Why has the economy been stagnant since 2008?  Not the stock market…the real economy: real growth, higher wages, etc.  Because we never let the system clear itself of waste, excess, inefficiency and poor investment decisions.  I think a good analogy to explain this concept is to think of the economy like a balloon.  In order to inflate the balloon you take a deep breath and begin blowing into the balloon  – the balloon expands.  Eventually you run out of breath and need to pause to inhale again. When you pause, the balloon temporary stops expanding and possibly a little air might even sneak its way out if you don’t pinch the end of the balloon tight enough (oh the horror!!!).  But, by pausing and taking a deep breath, you’re refreshed and ready to inflate the balloon through the next stage of expansion.  If you never pause to take that breath, you ever so slowly run out of air in your lungs until you’re struggling to get any last bit of air you can into the balloon, all while the pace of expansion slows to virtually zero.  So, the pause is necessary in order to prep for the next stage of growth/expansion.

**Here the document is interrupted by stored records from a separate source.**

[DFT (r2SCAN)] Ga4Bi3Sb (P-43m): bulk modulus = 45 GPa
[optPBE-vdW] Co3Al (No. 225): density of states within about 0.2 eV of the Fermi level = 1.202 states/eV per atom, mean Fermi velocity = 2.143 10⁵ m/s, spin polarisation near the Fermi level = -63.76 %, largest spin moment on one atom = 1.638 μB
[DFT-PBEsol] Ba4Mg2Sb3As (Cm): lowest optical phonon at the zone centre (negative if imaginary) = 46.21 cm⁻¹
[DFT (r2SCAN)] MgGa2HfO6 (No. 146), -2.4% uniaxial strain along [11-20]: lowest optical phonon at the zone centre (negative if imaginary) = 141.9 cm⁻¹, mean electronic relative permittivity = 3.924, long-wavelength refractive index (mean over directions) = 1.981
[MACE-MPA-0 (machine-learned potential)] Ag2NiSn (No. 123): bulk modulus = 88 GPa
[MS1] HfNb2Pt (No. 131) (remark: doubtful: it includes the strain energy of another functional's geometry): formation energy = -0.56 eV per atom
[hybrid DFT (HSE06)] NaZnSeH (No. 166), +1.5% biaxial strain in the (11-20) plane: calculated smallest direct gap = 3.271 eV
[DFT (r2SCAN)] ZnGa2SiAs3P (Cm): volume = 21.4 Å³ per atom
[WC] TiCrRu6 (No. 123): density of states within about 0.4 eV of the Fermi level = 1.111 states/eV per atom
[DFT (r2SCAN)] LaTeF (R-3m): volume = 28.7 Å³ per atom
[DFT (r2SCAN)] La4C4S3O (No. 8): density = 4.544 g/cm³, mean distance to the nearest neighbour = 2.166 Å, lattice constant a = 17.43 Å, lattice constant b = 4.201 Å, lattice constant c = 7.881 Å, β of the conventional cell = 114.9 °
[HSEsol] Pb3ZnSe3Te (No. 160), on the lattice of Pb3CdSe3Te: calculated smallest direct gap = 0.860 eV
[DFT-PBEsol] BeZn2STe2 (No. 186), +3% biaxial strain in the (11-20) plane, other dimensions held (remark: without LO-TO splitting): highest zone-center phonon frequency = 541 cm⁻¹
[MS0] InGa3P3As (No. 160), -1% biaxial strain in the (0001) plane: mean in-plane stress, positive in tension = -1.759 GPa
[SevenNet-l3i5+D3(BJ) (machine-learned potential)] xenon (No. 223) (remark: without LO-TO splitting): highest zone-center phonon frequency = 74 cm⁻¹
[DFT-PBEsol] Ti2W (No. 12) (remark: without LO-TO splitting): highest zone-center phonon frequency = 254 cm⁻¹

Somewhere along the line, most likely following the 1987 stock market crash known as Black Monday, an economic recession became the worst thing imaginable in the eyes of our policy makers.  The Fed chairman at the time, Alan Greenspan, was new to the position and took it upon himself to save the day.  Everyone cheered and he decided it would be his job to never let the economy slow down again.  Bernanke then followed suit in the 2000’s after taking the reins and continued the viewpoint that the Fed can use monetary policy to distort steer the economy so we’re always on a smooth trajectory upwards.  “We’ll lower interest rates, ease monetary conditions, increase the money supply… no problem,” so the thought process goes.  Well there is a problem with that: human nature.  In theory, a smooth, constant gradual increase sounds great but in reality the economic system is highly complex and does not move/react in a linear fashion.  And as the Fed has tried to continually support the economy over the last 30 years, they’ve created ever-growing distortions which then require even more extreme monetary policy the next time around (even lower interest rates, larger QE programs, etc.) to prevent the next slowdown.  The main issue is that we never let the system clean itself out of all of the malinvestment made during the prior boom, and believe me, there are always poor decisions as late-comers try to cash-in on a boom.  If you don’t let the natural cleansing process occur, the economy is stuck with excess that drags on future growth.  The harder it is to generate growth, the more the Fed feels they need to ease monetary conditions, which only exacerbates the problems because you make it easier for the companies that have made poor decisions to stay in business which eventually creates a zombie like system of bad loans and inefficient companies just hanging on to service debt payments (this is what is occurring in the energy space right now and it’s the reason production has not fallen despite oil falling from $100/barrel to $30).  It’s a terrible feedback loop that we’ve been stuck in for far too long now.  What it inevitably creates is a system where investors are starved for real growth so they’re willing to pay enormous multiples for anything posting any sort of growth, despite operating at a loss (think back to the tech boom of the late 90’s).  Rest assured dear clients, we do not participate in this kind of craziness.